On 03 Apr 2009, at 17:21, Chad Walters wrote:
In addition, he wants to have it all to work dynamically so, for
example, a
Python script used in Hadoop Streaming can read the header and pull
fields
out of records in the stream without needing to have the generated
bindings.
FWIW, in OSIS I do something similar: Thrift serialization without
generating the bindings, not generating Thrift IDL at all, basically,
but using the Thrift protocol (and Python library) to serialize
objects of 'my' type, infering all required object model information
from a different model description format (Python classes inheriting
from a certain base class with fields of specific types defined, think
Django models).
Embedding model definition metadata in an object(list) should be
trivial using a similar method.
Thrift related code is at [1].
OSIS also contains some (rather trivial) code for this whole 'data
model description once, then several data rows' system, where the base
input is a tuple of 2 items, the first being a list of all
'columns' (every item in the list is a list as well defining column
name and data type), the second one being a list of lists where every
sublist equals one 'document', see [2].
FWIW, maybe some ideas might be reusable (yes, that whole codebase
needs more documentation).
Nicolas
[1] http://osisproject.org/browser/osis/model/serializers/_thrift.py
[2] http://osisproject.org/browser/osis/client/view.py
━━━━━━
▶ _PROBLEM STATEMENT_: Using the mailing list message about Thrift serialization in OSIS, decide whether each statement agrees with it. Reply yes or no to each and quote the words that settle it. (a) OSIS uses Thrift serialization with generated bindings. (b) The base input is a tuple made up of two items. (c) The author considers the documentation of the codebase sufficient.

▶ _MATERIAL SHOWN_:
━━━━━━
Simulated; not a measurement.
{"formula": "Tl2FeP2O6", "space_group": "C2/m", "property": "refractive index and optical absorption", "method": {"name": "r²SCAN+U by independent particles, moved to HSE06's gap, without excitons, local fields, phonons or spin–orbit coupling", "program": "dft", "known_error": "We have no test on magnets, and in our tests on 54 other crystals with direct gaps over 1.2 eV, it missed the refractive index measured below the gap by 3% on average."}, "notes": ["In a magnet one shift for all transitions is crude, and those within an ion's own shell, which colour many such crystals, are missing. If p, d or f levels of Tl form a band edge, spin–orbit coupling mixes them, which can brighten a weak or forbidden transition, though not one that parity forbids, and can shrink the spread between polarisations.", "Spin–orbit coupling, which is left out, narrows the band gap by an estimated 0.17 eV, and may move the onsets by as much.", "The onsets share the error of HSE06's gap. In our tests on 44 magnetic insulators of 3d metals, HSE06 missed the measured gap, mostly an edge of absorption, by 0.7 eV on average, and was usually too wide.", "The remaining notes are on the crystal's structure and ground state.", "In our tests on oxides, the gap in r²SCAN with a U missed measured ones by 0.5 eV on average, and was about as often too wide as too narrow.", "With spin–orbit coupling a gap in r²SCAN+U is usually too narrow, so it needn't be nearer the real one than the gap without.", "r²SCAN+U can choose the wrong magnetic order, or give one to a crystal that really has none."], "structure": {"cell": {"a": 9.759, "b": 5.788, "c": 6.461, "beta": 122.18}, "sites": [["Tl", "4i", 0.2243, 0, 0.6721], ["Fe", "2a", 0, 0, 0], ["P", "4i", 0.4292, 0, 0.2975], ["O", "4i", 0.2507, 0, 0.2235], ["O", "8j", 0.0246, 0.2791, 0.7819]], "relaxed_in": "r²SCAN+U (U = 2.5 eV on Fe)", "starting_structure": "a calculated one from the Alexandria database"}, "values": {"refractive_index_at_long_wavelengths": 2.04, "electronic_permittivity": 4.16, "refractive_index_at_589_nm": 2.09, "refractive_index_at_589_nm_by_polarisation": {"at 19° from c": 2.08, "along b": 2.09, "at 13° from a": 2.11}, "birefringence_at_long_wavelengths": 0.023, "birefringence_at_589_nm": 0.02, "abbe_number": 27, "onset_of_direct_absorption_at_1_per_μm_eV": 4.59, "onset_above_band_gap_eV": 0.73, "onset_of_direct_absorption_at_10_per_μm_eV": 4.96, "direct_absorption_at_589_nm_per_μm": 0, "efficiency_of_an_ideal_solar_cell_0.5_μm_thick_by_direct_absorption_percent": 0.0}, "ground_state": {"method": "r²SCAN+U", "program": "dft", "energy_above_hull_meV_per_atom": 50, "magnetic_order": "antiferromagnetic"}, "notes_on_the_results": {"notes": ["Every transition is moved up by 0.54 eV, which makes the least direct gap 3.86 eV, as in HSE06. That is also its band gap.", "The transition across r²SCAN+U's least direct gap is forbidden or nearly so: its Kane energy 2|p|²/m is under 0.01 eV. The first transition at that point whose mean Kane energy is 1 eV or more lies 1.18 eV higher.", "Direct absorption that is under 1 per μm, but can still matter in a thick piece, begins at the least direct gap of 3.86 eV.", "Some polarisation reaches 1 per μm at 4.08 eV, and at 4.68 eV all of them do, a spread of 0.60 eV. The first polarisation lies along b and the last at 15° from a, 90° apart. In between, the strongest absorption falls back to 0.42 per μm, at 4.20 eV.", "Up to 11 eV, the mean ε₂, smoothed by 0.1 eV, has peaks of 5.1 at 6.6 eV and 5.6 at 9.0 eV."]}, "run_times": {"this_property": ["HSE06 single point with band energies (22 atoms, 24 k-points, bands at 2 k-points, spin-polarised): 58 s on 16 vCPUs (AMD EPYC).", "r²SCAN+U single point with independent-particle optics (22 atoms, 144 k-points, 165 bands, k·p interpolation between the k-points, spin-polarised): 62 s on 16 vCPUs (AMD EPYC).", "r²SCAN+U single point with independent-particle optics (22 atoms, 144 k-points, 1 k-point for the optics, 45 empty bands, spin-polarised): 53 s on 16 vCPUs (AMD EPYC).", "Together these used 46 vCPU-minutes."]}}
━━━━━━
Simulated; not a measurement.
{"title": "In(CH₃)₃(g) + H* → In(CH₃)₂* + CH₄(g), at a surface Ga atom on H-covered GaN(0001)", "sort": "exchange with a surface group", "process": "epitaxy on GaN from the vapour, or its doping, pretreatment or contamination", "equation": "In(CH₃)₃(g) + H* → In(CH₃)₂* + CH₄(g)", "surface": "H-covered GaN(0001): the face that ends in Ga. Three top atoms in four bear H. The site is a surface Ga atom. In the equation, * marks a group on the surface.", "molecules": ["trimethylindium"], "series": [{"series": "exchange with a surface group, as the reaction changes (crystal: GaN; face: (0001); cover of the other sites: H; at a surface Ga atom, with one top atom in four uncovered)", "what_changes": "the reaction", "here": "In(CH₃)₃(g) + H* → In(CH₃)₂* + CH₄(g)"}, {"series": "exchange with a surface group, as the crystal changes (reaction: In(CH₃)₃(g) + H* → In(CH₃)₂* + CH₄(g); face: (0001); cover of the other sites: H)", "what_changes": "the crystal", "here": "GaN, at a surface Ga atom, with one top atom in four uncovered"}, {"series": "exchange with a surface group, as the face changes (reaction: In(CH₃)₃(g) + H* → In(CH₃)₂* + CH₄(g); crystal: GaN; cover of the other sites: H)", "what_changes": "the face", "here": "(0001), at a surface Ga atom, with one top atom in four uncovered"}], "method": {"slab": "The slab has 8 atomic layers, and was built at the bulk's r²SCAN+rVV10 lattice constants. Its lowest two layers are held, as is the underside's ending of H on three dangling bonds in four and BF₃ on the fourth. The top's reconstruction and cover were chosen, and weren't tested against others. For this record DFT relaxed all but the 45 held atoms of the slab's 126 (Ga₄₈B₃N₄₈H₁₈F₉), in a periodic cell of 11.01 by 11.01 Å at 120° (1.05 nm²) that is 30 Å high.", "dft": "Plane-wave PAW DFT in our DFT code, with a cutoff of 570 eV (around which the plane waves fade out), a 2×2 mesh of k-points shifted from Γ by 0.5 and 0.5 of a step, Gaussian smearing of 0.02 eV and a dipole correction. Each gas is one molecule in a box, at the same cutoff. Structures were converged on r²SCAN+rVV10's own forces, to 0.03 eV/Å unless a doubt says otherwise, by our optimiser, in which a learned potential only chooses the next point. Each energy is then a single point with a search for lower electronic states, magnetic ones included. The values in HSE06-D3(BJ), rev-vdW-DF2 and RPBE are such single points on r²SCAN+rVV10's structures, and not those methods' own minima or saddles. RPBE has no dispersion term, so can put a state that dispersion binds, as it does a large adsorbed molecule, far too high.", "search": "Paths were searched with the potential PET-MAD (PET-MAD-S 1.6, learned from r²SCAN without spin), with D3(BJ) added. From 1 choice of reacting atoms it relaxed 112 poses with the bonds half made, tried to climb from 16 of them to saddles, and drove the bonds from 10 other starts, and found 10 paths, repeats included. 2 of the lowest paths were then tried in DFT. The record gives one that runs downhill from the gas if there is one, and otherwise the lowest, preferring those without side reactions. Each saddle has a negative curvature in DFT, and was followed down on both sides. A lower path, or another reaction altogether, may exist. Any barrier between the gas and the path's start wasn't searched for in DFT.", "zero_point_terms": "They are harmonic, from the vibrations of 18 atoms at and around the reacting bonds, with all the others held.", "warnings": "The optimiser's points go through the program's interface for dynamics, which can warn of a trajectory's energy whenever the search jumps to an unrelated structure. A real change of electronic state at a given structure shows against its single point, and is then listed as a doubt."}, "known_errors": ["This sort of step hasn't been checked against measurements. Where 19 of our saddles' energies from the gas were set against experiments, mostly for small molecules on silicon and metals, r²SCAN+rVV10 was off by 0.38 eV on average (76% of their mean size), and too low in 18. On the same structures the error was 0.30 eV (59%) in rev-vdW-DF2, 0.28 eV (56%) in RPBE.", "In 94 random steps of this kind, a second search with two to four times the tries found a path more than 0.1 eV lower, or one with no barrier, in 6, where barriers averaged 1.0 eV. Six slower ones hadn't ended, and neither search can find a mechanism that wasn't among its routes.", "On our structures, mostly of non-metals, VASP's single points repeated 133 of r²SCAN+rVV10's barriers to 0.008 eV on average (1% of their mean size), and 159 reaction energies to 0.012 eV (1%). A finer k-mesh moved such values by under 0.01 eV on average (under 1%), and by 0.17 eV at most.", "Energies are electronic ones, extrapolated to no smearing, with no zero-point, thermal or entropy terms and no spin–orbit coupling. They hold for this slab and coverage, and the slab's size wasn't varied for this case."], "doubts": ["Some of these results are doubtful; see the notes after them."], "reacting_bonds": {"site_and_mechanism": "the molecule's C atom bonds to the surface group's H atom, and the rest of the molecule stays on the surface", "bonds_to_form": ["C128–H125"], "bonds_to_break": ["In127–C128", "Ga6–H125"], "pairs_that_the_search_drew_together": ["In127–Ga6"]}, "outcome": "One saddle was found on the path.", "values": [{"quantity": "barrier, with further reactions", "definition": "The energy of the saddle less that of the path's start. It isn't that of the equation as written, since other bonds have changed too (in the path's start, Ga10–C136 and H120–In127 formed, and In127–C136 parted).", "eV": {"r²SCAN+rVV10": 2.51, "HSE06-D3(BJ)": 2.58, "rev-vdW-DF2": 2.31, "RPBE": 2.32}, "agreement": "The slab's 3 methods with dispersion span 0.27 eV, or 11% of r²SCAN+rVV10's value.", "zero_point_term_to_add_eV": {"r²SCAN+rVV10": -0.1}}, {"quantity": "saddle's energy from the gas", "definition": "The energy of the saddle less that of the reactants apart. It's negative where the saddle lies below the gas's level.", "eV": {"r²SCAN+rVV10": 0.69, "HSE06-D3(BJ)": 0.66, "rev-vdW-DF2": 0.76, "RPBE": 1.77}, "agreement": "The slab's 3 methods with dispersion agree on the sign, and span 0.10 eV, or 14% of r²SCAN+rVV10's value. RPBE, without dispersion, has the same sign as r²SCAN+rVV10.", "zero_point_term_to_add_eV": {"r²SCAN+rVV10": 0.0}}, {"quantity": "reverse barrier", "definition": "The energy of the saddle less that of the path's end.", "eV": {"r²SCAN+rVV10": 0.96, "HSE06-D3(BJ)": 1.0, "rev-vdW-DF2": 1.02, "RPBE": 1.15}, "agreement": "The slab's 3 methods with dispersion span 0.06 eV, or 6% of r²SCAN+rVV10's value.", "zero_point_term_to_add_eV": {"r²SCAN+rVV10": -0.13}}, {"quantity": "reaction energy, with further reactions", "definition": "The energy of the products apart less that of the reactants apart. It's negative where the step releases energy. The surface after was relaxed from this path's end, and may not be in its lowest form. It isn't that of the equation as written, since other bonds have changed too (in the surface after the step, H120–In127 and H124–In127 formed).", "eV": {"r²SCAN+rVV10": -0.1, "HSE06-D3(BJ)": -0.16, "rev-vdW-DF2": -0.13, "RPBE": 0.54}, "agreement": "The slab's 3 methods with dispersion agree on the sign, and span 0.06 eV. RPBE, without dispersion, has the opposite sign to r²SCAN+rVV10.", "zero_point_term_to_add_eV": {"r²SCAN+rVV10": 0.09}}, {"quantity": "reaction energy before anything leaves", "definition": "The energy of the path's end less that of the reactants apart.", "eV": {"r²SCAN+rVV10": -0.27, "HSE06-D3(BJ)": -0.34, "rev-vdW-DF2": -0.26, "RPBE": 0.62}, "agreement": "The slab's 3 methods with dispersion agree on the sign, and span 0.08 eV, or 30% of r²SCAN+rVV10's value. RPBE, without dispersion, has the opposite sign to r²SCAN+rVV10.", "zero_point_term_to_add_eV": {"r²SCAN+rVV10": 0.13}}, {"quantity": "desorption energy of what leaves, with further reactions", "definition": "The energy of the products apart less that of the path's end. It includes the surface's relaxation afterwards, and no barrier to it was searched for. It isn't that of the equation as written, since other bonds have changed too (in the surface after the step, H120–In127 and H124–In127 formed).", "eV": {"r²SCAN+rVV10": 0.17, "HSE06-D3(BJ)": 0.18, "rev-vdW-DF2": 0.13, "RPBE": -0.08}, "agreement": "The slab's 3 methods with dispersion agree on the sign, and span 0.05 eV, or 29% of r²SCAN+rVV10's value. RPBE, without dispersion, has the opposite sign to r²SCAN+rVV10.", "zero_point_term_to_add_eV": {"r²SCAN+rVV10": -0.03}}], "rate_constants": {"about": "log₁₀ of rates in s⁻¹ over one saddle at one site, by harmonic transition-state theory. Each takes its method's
━━━━━━
▶ _SOLUTION FOR THIS EXERCISE_:
(a) No: "Thrift serialization without generating the bindings"
(b) Yes: "the base input is a tuple of 2 items"
(c) No: "that whole codebase needs more documentation"